Back when I was living in Paris, trying to write a novel, I supported myself by teaching English to young French professionals. Working late one evening, I decided to share some pastries I had bought with my fellow teachers and staff members at the language school. When I offered some to the janitorial staff, then cleaning the classrooms, they looked at me as if I had come from Mars. My offer was unexpected. They didn’t know how to respond. They turned away and continued cleaning.
One of my fellow teachers, an American woman who had lived in France far longer than I had, explained that French professionals and intellectuals treat workers with disdain, seeing the class difference as a barrier to interaction. The attitudes of the French aristocrats which precipitated the Revolution of 1789 persist today among the educated élite.
I contrasted this Gallic class consciousness with something I observed one summer in high school when my father gave me a job working at one of the apartment complexes he owned. I swept parking lots, trimmed bushes, transported building supplies and hauled trash. My c0-workers, none of whom had gone to college, treated me as an equal, once even chastised me for slacking off. One of them who later distinguished himself by grasping the ins and outs of building management later would rise to manage first that complex, then another before taking a job in my father’s front office.

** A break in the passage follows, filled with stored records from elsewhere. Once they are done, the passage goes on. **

Relaxed structures: SiGe

In SiGe, every Ge atom was replaced by C or Sn. Each began in the structure of SiGe, and the atoms and the lattice relaxed within its symmetry.

SiGe (R-3m), relaxed in PBE (VASP):
{"group": "R-3m", "cell": {"a": 3.961, "c": 19.383}, "sites": [["Ge", "6c", 0, 0, 0.0643], ["Si", "6c", 0, 0, 0.4391]]}

SiGe (R-3m), relaxed in r2SCAN (VASP):
{"group": "R-3m", "cell": {"a": 3.924, "c": 19.197}, "sites": [["Ge", "6c", 0, 0, 0.0641], ["Si", "6c", 0, 0, 0.4389]]}

SiC (R-3m), relaxed in PBE (VASP):
{"group": "R-3m", "cell": {"a": 3.097, "c": 16.022}, "sites": [["C", "6c", 0, 0, 0.0504], ["Si", "6c", 0, 0, 0.4255]]}

SiSn (R-3m), relaxed in PBE (VASP):
{"group": "R-3m", "cell": {"a": 4.29, "c": 20.962}, "sites": [["Si", "6c", 0, 0, 0.4437], ["Sn", "6c", 0, 0, 0.0685]]}

SiSn (R-3m), relaxed in r2SCAN (VASP):
{"group": "R-3m", "cell": {"a": 4.252, "c": 20.781}, "sites": [["Si", "6c", 0, 0, 0.4436], ["Sn", "6c", 0, 0, 0.0683]]}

In the middle of that summer, when we needed to strengthen the upper floor of a parking garage, my father helped out on the day we hauled and poured the concrete, a somewhat daunting task because the engineers didn’t think the ramp could support the weight of the cement mixer. During the day, not only did he push wheelbarrows full of cement, but he also joked with his employees and asked them about their families. Some called him by his first name. One who did so, a World War II veteran who had fought on D-Day, knew all of his kids by our first names, always asking us about our lives and shared our stories whenever we toured a construction site with our father.
These stories came to mind when I read this post yesterday on Instapundit about why Dominique Strauss-Kahn, the recently resigned managing director of the International Monetary Fund, thought he could have his way with a hotel maid:
”If I try transposing the situation in New York on Sunday to France, I just can’t do it. . . . Not only because the woman is black and apparently an immigrant. But also because she’s a housekeeper. Perhaps even more than her race, her station in society would probably prevent authorities [in France] from taking her accusations against a rich and powerful man seriously.”
In France, class is a defining aspect of who you are, but in America, we tend to see beyond such superficial distinctions.